Wergild among northwest coast Indians Piddocke, Stuart Michael

Abstract

The problem that this thesis begins with is: Why did the Kwakiutl and Nootka not have feud-indemnities, whereas the other nations of the Northwest Coast had them? The method chosen is that of proposing a hypothesis and then seeing if the data bear it out. The first chapter of this thesis puts forward the hypothesis in question: that the Kwakiutl and Nootka did not have feud-indemnities because they had instead a high degree of individual geographic, inter-group mobility; such that if a person were not getting along in the group he lived with, he would simply depart to another group before disagreements and resultant tension burst out into open violence and so began a feud. Feud-indemnities, so the hypothesis suggests, act as an honourable way of ending or avoiding a feud, and so render it, by reducing its chances of disrupting the society, a more efficient method of legal enforcement. But unless feuding is relatively frequent there will be no need for the social group to adopt feud-indemnities in order to survive. High individual geographic mobility among the Kwakiutl and Nootka, so runs the hypothesis, reduced feuding and removed the necessity for feud-indemnities; therefore feud-indemnities did not arise among these tribes. And we should expect to find that the other groups which had feud-indemnities, were without high individual geographic mobility.

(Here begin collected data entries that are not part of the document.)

Measurements on ZnSiAs2 (chalcopyrite, I-42d) at ambient pressure find a band gap of 1.7 eV (300 K, direct). We ran hybrid DFT (HSE06) on chalcopyrite ZnSiAs2 (I-42d) (at 0.5 GPa) and found that its computed band gap is 1.79 eV. When Nb3S5Se (P3m1) is calculated with r²SCAN+D3(BJ), the formation energy is -1.23 eV per atom. We ran DFT-PBEsol on BeTe (P42/mnm) and found that its volume is 23.1 Å³ per atom. We ran SevenNet-0 (machine-learned potential) on Sr2Bi2Se7 (Imma) and found that its formation energy is -0.79 eV per atom. We ran DFT-PBEsol on rock salt strontium sulfide (+1.6% uniaxial strain along [111], other dimensions held) and found that its energy relative to the unstrained cell is 1.796 meV/atom and its uniaxial stress, positive in tension is 1.394 GPa. We ran DFT (LDA) on CdZn3Se4 (P-4m2) and found that its lowest optical phonon at the zone centre (negative if imaginary) is 44.79 cm⁻¹. When Pt6SnPb5 (R32) (-2.25% biaxial strain in the (0001) plane, other dimensions held) is calculated with r²SCAN+SOC, the density of states within about 0.4 eV of the Fermi level is 0.413 states/eV per atom, the energy relative to the unstrained cell is 18.64 meV/atom and the mean in-plane stress, positive in tension is -6.461 GPa. When MgIn2PbCl6 (R3) is calculated with WC, the computed band gap is 3.12 eV. When Au3NbS3Te (R3m) is calculated with PET-OMat-S+D3(BJ) (machine-learned potential), the bulk modulus is 36 GPa. We ran rVV10 on TiSn3S6Te2 (P3m1) (-4.5% uniaxial strain along [11-20]) and found that its volume is 24.6 Å³ per atom. When Sr2AgGa (Fm-3m) is calculated with DFT-PBEsol, the volume is 28.2 Å³ per atom. In experiments on unstrained NiMn (L1_0, P4/mmm), the band gap is 0 eV (a metal, no gap). When B2 NiMn (Pm-3m) (+1.6% uniaxial strain along [110], other dimensions held) is calculated with HSEsol, the computed band gap is 0.00 eV. When YSc2In3Se6 (C2/m) is calculated with hybrid DFT (HSE06), the computed band gap is 0.80 eV. When Al5AsSb4 (R3m) is calculated with DFT (r2SCAN), the mean electron effective mass is 0.15 electron masses. We ran MACE-MPA-0 (machine-learned potential) on Li2GaBTe4 (I-4) and found that its formation energy is -0.40 eV per atom. When CrRu2Ga (Fm-3m) (on the lattice of CrMn2Ga) is calculated with AM05, the density of states within about 0.2 eV of the Fermi level is 0.726 states/eV per atom, the mean Fermi velocity is 2.409 10⁵ m/s, the spin polarisation near the Fermi level is 73.43 % and the largest spin moment on one atom is 1.037 μB. We ran AM05 on SrCaZnGa (Amm2) and found that its formation energy is -0.27 eV per atom. We ran DFT (LDA) on Ca4S3Se (P4/mmm) (at 0.5 GPa) and found that its volume is 22.4 Å³ per atom. As measured, RuHf (Pm-3m) has a volume of 16.77 Å³/atom (diffraction). When B2 RuHf (Pm-3m) is calculated with DFT (r2SCAN), the volume is 16.8 Å³ per atom. We ran hybrid DFT (HSE06) on FrAgS (Cmcm) and found that its computed smallest direct gap is 2.662 eV. When zinc-blende MgSe (F-43m) (-1.2% biaxial strain in the (111) plane) is calculated with r²SCAN+D3(BJ) (remark: without LO-TO splitting), the highest zone-center phonon frequency is 286 cm⁻¹. When Al8CoPtNi2 (C2/m) is calculated with PET-OMat-S (machine-learned potential), the bulk modulus is 115 GPa. We ran DFT (r2SCAN) on SrIrNiZn (R3m) and found that its resistivity from phonons at 300 K (in the basal plane) is 16.26 μΩ cm, its resistivity from phonons at 300 K (along c) is 52.60 μΩ cm, its electron-phonon coupling constant λ is 0.259 and its electrons' mean free path at 300 K is 10.20 nm. When BaV2O6 (C2/m) is calculated with CHGNet 0.3.0 (machine-learned potential), the volume is 19.0 Å³ per atom.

Computed values

## Cs2Na2LiBr5 (space group C2/m)
HSE06 results
formation energy: -1.78 eV/atom

## GaRh3, thin film exposing the (111) face, about 13 Å thick
HSE06 results
calculated band gap: 0.00 eV

## AlGa3La4O12 (space group #2)
PBEsol results
static dielectric constant: 27.7

## silver metaborate (space group #122), (110) face, 4.9 Å film
PBEsol results
calculated band gap: 1.46 eV

## LaPo4Y3 (space group #221)
r2SCAN results
density of states within about 0.4 eV of the Fermi level: 0.713 states/eV per atom

## AgBaCuSb2, thin film exposing the (100) face, about 7 Å thick (on the ordered crystal's own axes)
HISS results
density of states within about 0.2 eV of the Fermi level: 0.335 states/eV per atom

## As2GaIn4Sb3 (space group #44), (100) face, 6.7 Å film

The next six chapters describe the socio-political systems of the Nootka, the Kwakiutl, the Tlingit, Haida and Tsimshian, the Bella Coola and Coast Salish, the Chinook, and the northwestern Californians—confirming the hypothesis and so answering the question that began the enquiry. The Kwakiutl, Nootka, Bella Coola, and Upper Stalo (a Coast Salish group) had high individual geographic mobility and no feud-indemnities, while the rest of the Northwest Coast nations had feud-indemnities and low individual geographic, mobility.